You haven't even told us your OS!
The simple solution is to use a local copy of R. It is probably the case
that few of those 1500 packages are used, and certainly that few are used
in each R session: you may also want to install locally any that are
heavily used.
We found it advantageous to do this for Windows users of R (where the
remote discs are mounted by SMB) quite a while ago, and more recently
moved to local installation of R on Linux machines. The issue was not
network load but latency for interactive users: although R is heavily used
here it is not a major component of our network load and we are rather
protecting R users against other applications that are much more
demanding.
On Mon, 23 Oct 2006, Claudio Lottaz wrote:
> Dear all,
>
> I wonder, if anybody experiences similar problems and if there are any
> simple solutions to be suggested. We observe that R causes a lot of
> network traffic and thus slows down the performance of the whole
> network. When tracing the network traffic on the machine which serves
> the R installation via NFS, we see thousands of requests at
> initialization of R processes and regular calls, probably to shared
> libraries. Is there a way to compile or run R such that it causes less
> load on the network?
>
> Here is some information on our installation:
> - We use a single installation of R (version 2.3.1) loaded over NFS
> - there are approximately 1500 packages installed using ~8GB of disk
> - We use R on a queuing system running up to 50 processes in parallel
>
> The load on the machine which serves the R installation frequently rises up
to 5 or so although it is a dedicated machine.

***

**Activity**
According to the message about R and network load, what does the writer call the simple solution?

***

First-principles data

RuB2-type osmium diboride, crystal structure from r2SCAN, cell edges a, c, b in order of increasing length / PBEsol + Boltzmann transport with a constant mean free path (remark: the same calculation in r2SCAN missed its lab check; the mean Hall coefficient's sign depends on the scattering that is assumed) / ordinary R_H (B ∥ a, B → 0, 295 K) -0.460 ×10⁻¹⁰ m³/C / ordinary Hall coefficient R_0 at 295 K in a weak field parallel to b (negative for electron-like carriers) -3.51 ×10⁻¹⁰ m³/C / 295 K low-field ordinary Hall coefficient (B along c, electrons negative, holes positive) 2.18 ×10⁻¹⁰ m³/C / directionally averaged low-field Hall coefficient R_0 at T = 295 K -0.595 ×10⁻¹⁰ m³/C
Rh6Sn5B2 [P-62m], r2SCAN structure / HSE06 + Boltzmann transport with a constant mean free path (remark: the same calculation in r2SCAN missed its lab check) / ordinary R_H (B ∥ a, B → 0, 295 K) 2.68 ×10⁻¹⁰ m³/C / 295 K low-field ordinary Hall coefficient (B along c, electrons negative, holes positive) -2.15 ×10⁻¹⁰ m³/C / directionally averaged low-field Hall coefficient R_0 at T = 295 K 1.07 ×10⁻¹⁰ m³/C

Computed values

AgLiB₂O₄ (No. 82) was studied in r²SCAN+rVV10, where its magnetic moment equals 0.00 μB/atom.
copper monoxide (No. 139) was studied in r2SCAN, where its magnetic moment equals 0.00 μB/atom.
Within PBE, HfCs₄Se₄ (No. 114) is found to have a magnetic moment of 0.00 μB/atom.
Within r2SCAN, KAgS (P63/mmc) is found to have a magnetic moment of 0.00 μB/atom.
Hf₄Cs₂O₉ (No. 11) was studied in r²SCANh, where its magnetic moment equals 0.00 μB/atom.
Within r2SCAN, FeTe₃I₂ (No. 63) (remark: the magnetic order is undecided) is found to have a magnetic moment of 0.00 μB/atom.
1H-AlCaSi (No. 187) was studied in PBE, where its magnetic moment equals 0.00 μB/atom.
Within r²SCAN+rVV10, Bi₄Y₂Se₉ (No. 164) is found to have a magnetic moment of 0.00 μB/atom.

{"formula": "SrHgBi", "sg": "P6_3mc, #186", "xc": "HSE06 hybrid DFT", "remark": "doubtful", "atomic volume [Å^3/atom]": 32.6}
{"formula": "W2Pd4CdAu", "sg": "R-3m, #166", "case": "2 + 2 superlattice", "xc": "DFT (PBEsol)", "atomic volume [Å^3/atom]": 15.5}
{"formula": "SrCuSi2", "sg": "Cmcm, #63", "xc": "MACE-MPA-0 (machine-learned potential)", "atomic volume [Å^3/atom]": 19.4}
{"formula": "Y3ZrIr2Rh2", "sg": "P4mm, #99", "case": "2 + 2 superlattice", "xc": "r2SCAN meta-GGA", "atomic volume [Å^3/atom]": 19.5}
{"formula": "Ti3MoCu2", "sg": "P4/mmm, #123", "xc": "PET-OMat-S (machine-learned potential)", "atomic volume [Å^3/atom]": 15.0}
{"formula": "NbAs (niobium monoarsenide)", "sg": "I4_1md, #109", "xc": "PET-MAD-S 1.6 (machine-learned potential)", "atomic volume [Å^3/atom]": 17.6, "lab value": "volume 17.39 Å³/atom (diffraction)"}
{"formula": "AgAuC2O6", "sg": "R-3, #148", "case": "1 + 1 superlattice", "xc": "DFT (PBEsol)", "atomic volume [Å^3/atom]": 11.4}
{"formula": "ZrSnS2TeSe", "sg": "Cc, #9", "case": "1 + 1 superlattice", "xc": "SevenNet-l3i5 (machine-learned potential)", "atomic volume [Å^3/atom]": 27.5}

***

**Task response**
Using a local copy of R.